Home

Root Storage of Deep Learning Models in TMVA

Following is the Google Summer of Code 2021 Final Report on Project Root Storage of Deep Learning Models in TMVA conducted under CERN-HSF.

Project Details


Student's Name	Sanjiban Sengupta
Mentors	Lorenzo Moneta, Sitong An, Anirudh Dagar
Organization	Root-Project (CERN-HSF)
Organization Code Repository	https://github.com/root-project/root
Project Page	https://summerofcode.withgoogle.com/projects/#5424575602491392
Code Implementations	https://github.com/root-project/root/pulls?q=author:sanjibansg
Documentation Blog	https://blog.sanjiban.ml/series/gsoc

About Project

The Toolkit for Multivariate Data Analysis (TMVA) is a sub-module of ROOT which provides a machine learning environment for conducting the training, testing, and evaluation of various multivariate methods especially used in High-energy Physics. Recently, the TMVA team introduced SOFIE ( System for Fast Inference code Emit) which facilitates its own intermediate representation of deep learning models following the ONNX standards. To facilitate the usage, storage, and exchange of these models, this project aimed at developing the storage functionality of Deep Learning models in the .root format, popular in the High Energy Physics community.

Deliverables

Functionality for serialization of RModel for storing a trained deep learning model in .root format.
Functionality for parsing a Keras .h5 file into a RModel object for generation of inference code.
Functionality for parsing a PyTorch .pt file into a RModel object for generation of inference code.
Tests and Tutorials for various parsers of TMVA SOFIE's RModel object.

Implementations

1. Serialization of RModel PR#8666

Link to Blog article: https://blog.sanjiban.ml/root-project-introducing-sofie
Description RModel is the primary class defined in SOFIE for storing the configuration and weights of a trained deep learning model, and ROperator is the abstract base class from which various operators are derived. Following ONNX standards, the ROperators are responsible for generating specific inference codes to operate on input tensors and provide the outputs as per the attributes provided. It was required to make the RModel class serializable so that it can be saved in .root format.
Progress
- Modifying the Data Structures
  - Modifying struct InitializedTensor
  - Modifying class RModel & ROperator
- Modifying the LinkDef file
- Adding the Custom Streamer to RModel
- Tests
  - Emit Files for generating header files
  - Tests for Parser

Interface

//Writing ROOT File
TFile file("model.root","CREATE");
using namespace TMVA::Experimental;
SOFIE::RModel model = SOFIE::PyKeras::Parse("trained_model_dense.h5");
model.Write("model");
file.Close();

//Reading ROOT File
TFile file("model.root","READ");
using namespace TMVA::Experimental;
SOFIE::RModel *model;
file.GetObject("model",model);
file.Close();

2. Keras Parser for RModel PR#8430

Link to blog article https://blog.sanjiban.ml/root-project-keras-parser-for-sofie
Description Converter for Keras .h5 models was required for translating a Keras Sequential API and Functional API model into a RModel object for the subsequent generation of inference code.

--- --- ---

*Directions*.
Answer these questions using the text above on storing deep learning models in TMVA.
(a) Who were the project's mentors?
(b) What does SOFIE stand for?
(c) Which class is the primary one in SOFIE for storing the configuration and weights of a trained model?

*Data excerpt*.
--- --- ---

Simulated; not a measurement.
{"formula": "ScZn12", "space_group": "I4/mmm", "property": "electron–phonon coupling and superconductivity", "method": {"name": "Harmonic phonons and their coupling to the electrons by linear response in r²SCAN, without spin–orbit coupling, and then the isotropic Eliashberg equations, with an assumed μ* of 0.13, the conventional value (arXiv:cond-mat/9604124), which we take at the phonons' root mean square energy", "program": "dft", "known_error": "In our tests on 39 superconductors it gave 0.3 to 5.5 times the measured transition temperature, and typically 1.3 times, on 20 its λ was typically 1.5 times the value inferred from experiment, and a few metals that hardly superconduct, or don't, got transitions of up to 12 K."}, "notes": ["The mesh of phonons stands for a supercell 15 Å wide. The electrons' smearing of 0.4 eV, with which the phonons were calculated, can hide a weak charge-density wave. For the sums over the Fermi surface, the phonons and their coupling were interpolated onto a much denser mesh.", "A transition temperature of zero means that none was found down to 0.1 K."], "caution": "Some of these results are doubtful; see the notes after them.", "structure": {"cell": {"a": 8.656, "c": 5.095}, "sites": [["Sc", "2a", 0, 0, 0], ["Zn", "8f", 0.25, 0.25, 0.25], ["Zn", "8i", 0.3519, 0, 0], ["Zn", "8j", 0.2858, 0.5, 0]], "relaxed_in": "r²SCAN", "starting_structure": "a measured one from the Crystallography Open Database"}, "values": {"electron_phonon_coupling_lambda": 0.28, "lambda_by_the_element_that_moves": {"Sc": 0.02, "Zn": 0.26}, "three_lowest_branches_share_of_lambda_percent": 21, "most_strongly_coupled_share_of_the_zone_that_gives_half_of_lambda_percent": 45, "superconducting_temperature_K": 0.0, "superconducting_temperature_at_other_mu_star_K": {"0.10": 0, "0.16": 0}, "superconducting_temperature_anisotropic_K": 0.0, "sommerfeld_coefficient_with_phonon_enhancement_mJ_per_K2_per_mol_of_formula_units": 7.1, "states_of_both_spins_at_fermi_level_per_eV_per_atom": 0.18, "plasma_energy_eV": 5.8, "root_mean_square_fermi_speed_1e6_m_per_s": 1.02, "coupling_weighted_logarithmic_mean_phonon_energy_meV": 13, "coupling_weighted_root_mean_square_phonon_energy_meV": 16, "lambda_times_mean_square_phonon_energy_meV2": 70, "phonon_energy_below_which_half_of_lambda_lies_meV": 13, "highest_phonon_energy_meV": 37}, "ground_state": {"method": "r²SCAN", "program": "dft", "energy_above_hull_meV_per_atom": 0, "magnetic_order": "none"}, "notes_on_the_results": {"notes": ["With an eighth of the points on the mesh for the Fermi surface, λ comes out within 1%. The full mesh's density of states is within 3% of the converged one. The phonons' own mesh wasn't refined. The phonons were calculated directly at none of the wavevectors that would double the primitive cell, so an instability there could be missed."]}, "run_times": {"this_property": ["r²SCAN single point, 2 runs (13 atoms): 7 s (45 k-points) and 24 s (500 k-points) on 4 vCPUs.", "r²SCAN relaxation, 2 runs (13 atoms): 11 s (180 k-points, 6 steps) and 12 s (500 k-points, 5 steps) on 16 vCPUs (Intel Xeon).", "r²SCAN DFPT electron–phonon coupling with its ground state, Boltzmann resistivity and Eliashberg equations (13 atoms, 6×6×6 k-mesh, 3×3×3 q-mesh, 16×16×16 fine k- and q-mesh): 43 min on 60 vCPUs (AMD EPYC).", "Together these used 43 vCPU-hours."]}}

--- --- ---

*Solution below*.
(a) The mentors were Lorenzo Moneta, Sitong An, and Anirudh Dagar.
(b) SOFIE stands for System for Fast Inference code Emit.
(c) RModel is the primary class for storing a trained model's configuration and weights.